Business cases are a complete waste of time. You know that the numbers will be wrong and made to say whatever it takes to get sign-off. When being first-to-market really counts – business cases just slow you down.
Whilst we don’t believe this we’ve certainly seen this attitude in the past!
This diagram compares different approaches to developing business cases – which one do you take?
When you’ve been living and breathing your product for months, even years – you’re entirely bought into the value of its continued development. But while all babies are beautiful to their parents not all babies are beautiful.
The real value of a business case for a company is that it enforces discipline and structure around making investment decisions. The great opportunity for a product manager is that it allows time for a thorough and rigorous analysis of their product and its market with the full support of the rest of the business.

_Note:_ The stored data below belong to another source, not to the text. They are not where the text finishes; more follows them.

Values estimated by a neural network for possibly hypothetical materials (not first-principles results)

With ML-r2SCAN, we obtain for Cu2CoSiO5 [C2/m] a maximum sphere-projected spin moment of 2.58 Bohr magnetons.
With ML-r2SCAN+U, we obtain for Mn₁₀AlGeMoO₂₂ [P4₂nm] a maximum sphere-projected spin moment of 3.63 Bohr magnetons.
With ML-r2SCAN, we obtain for Cu3WPd3 [R-3m] a maximum sphere-projected spin moment of 0.44 Bohr magnetons.
With ML-r2SCAN, we obtain for Cr₂PtPd₉ [P4/mmm] a maximum sphere-projected spin moment of 3.36 Bohr magnetons.
With ML-r2SCAN, we obtain for LaFeZn₃ [Pm3̄m] a maximum sphere-projected spin moment of 2.33 Bohr magnetons.
Calculations on Ni₅Pt₄ [C2/m] with ML-r2SCAN yield a maximum sphere-projected spin moment of 0.96 Bohr magnetons.
With ML-r2SCAN, we obtain for Se₂FeAl₄Ge₂ [I4/mmm] a maximum sphere-projected spin moment of 1.41 Bohr magnetons.
With ML-r2SCAN+U, we obtain for Cs₂Fe₅Pd₄O₁₄ [P1̄] a maximum sphere-projected spin moment of 3.90 Bohr magnetons.
Calculations on Tl₂FeP₂S₄O₂ [Pm] with ML-r2SCAN+U yield a maximum sphere-projected spin moment of 3.33 Bohr magnetons.
Calculations on K₄MnNp₃O₁₂ [Im3̄m] with ML-r2SCAN+U yield a maximum sphere-projected spin moment of 4.06 Bohr magnetons.
With ML-r2SCAN+U, we obtain for Mg₃Fe₂Sb₂Rh₃O₁₄ [Pm] a maximum sphere-projected spin moment of 3.82 Bohr magnetons.
Calculations on YMn2CN [Cmcm] with ML-r2SCAN yield a maximum sphere-projected spin moment of 2.28 Bohr magnetons.
Calculations on Cr2O3Cl3 [P1] with ML-r2SCAN+U yield a maximum sphere-projected spin moment of 2.16 Bohr magnetons.
Calculations on Ce₃Cu₄O₄ [Immm] with ML-r2SCAN yield a maximum sphere-projected spin moment of 0.82 Bohr magnetons.
With ML-r2SCAN, we obtain for LaCuIrO₆ [P3̄1c] a maximum sphere-projected spin moment of 0.81 Bohr magnetons.
With ML-r2SCAN, we obtain for YMo(BO₃)₂ [R3̄] a maximum sphere-projected spin moment of 1.83 Bohr magnetons.
With ML-r2SCAN+U, we obtain for Rb11LiFe4O16 [P31m] a maximum sphere-projected spin moment of 2.76 Bohr magnetons.
With ML-r2SCAN+rVV10, we obtain for BaSrMnO₃ [Pnma] a maximum sphere-projected spin moment of 3.83 Bohr magnetons.
Calculations on MgBiNiO₅ [P2₁/c] with ML-r2SCAN+U yield a maximum sphere-projected spin moment of 1.94 Bohr magnetons.
With ML-r2SCAN, we obtain for Mn₂C [Pnnm] a maximum sphere-projected spin moment of 2.71 Bohr magnetons.
Calculations on TiCr5P3 [P21/m] with ML-r2SCAN yield a maximum sphere-projected spin moment of 2.46 Bohr magnetons.
Calculations on Ti4MoP6Pd5 [Pm] with ML-r2SCAN yield a maximum sphere-projected spin moment of 0.41 Bohr magnetons.
Calculations on LiCr37Te36 [Pm] with ML-r2SCAN yield a maximum sphere-projected spin moment of 3.48 Bohr magnetons.
With ML-r2SCAN+U, we obtain for CaNiH₃GaP₂O₁₀ [P4₂nm] a maximum sphere-projected spin moment of 1.71 Bohr magnetons.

Crystal, Symmetry, Theory, Result
Th3Mg3NbAl6Ir5, "Cmmm, orthorhombic", ML-DFT-r2SCAN, LSPR quality factor −ε′/ε″ (λ = 633 nm) 0.1
SrCu2Ti2, "Cmcm, orthorhombic", ML-DFT-r2SCAN, volume 20 Å^3/atom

Machine-learning estimates for materials that may not exist.

With ML-PBEsol+SOC, we obtain for Zr4AsTe3 (Cmmm) a bulk resistivity at room temperature of 60 μΩ-cm.

With ML-r²SCAN, we obtain for Ac3GeS2 (P4/m, tetragonal) a bulk resistivity at room temperature of 31 μΩ-cm.

Calculations on MnNb8CoS16 (I4/mmm, tetragonal) with ML-GGA-PBEsol yield a bulk resistivity at room temperature of 162 μΩ-cm.

With ML-r²SCAN, we obtain for iron palladium (P-6m2, hexagonal) a bulk resistivity at room temperature of 4.5 μΩ-cm.

With ML-GGA-PBEsol, we obtain for Zn2FeCo4Ir10 (Pnma, orthorhombic) a bulk resistivity at room temperature of 59 μΩ-cm.

Calculations on Ba2NbVPt6 (I-42m) with ML-r²SCAN yield a bulk resistivity at room temperature of 54 μΩ-cm.

With ML-GGA-PBEsol, we obtain for Cr6RuSi (Pm-3) a bulk resistivity at room temperature of 80 μΩ-cm.

With ML-r²SCAN, we obtain for Th2NiC2 (I4/mmm, tetragonal) a bulk resistivity at room temperature of 31 μΩ-cm.

Calculations on Ta6Fe16Si7 (Fm-3m, cubic) with ML-r²SCAN yield a bulk resistivity at room temperature of 120 μΩ-cm.

With ML-r²SCAN, we obtain for TiPdZn6 (P4/mmm) a bulk resistivity at room temperature of 22 μΩ-cm.

With ML-GGA-PBEsol, we obtain for SrMg4 (I4/m, tetragonal) a bulk resistivity at room temperature of 15 μΩ-cm.

With ML-r²SCAN, we obtain for MgPtIn2 (Cmcm, orthorhombic) a bulk resistivity at room temperature of 13 μΩ-cm.

Calculations on V3MoN4 (P-6m2, hexagonal) with ML-r²SCAN yield a bulk resistivity at room temperature of 11 μΩ-cm.

With ML-PBEsol+SOC, we obtain for PdTeI (P4_2/mmc, tetragonal) a bulk resistivity at room temperature of 53 μΩ-cm.

With ML-GGA-PBEsol, we obtain for Zr2Nb3Fe6W (Pm) a bulk resistivity at room temperature of 103 μΩ-cm.

With ML-r²SCAN, we obtain for Sc15Si2SnSe12 (I4/mmm, tetragonal) a bulk resistivity at room temperature of 32 μΩ-cm.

# Properties predicted by machine learning for materials that may not exist (not simulated directly)

At the ML-r2SCAN level, amorphous B51Fe38Hf11 (remark: a learned potential made the glass; the modulus is about 15% above a fully relaxed glass's) shows a Young's modulus of 224 GPa.
At the ML-r2SCAN+rVV10 level, Zr₀.₆₄La₀.₃₂Si₀.₀₄O₁.₈₄ glass (remark: a learned potential made the glass) shows a Young's modulus of 112 GPa.
According to ML-r2SCAN+rVV10, amorphous Al80Si15Sn5 oxide (remark: a learned potential made the glass) has a Young's modulus of 146 GPa.
At the ML-r2SCAN+rVV10 level, amorphous Mo43Y35Sr22 oxide (remark: a learned potential made the glass) shows a Young's modulus of 64 GPa.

The value of this analysis is often at odds with other drivers. The product manager’s key motivation can be to make sure their product passes through the business case stage as smoothly as possible. The business rewards product managers that tell them about good investment ideas. This creates a problem in that what the business wants to hear and what the business needs to hear aren’t always the same thing.
Product managers know that only good investments get the green light but it’s equally important for the business to know that a particular idea is not a good investment.
Creating the right culture to produce an objective assessment during the business case is vital. This is often achieved through a healthy tension between an evangelizing product manager and a skeptical finance representative. But companies ought to be able to trust product management to provide an unbiased view of opportunities.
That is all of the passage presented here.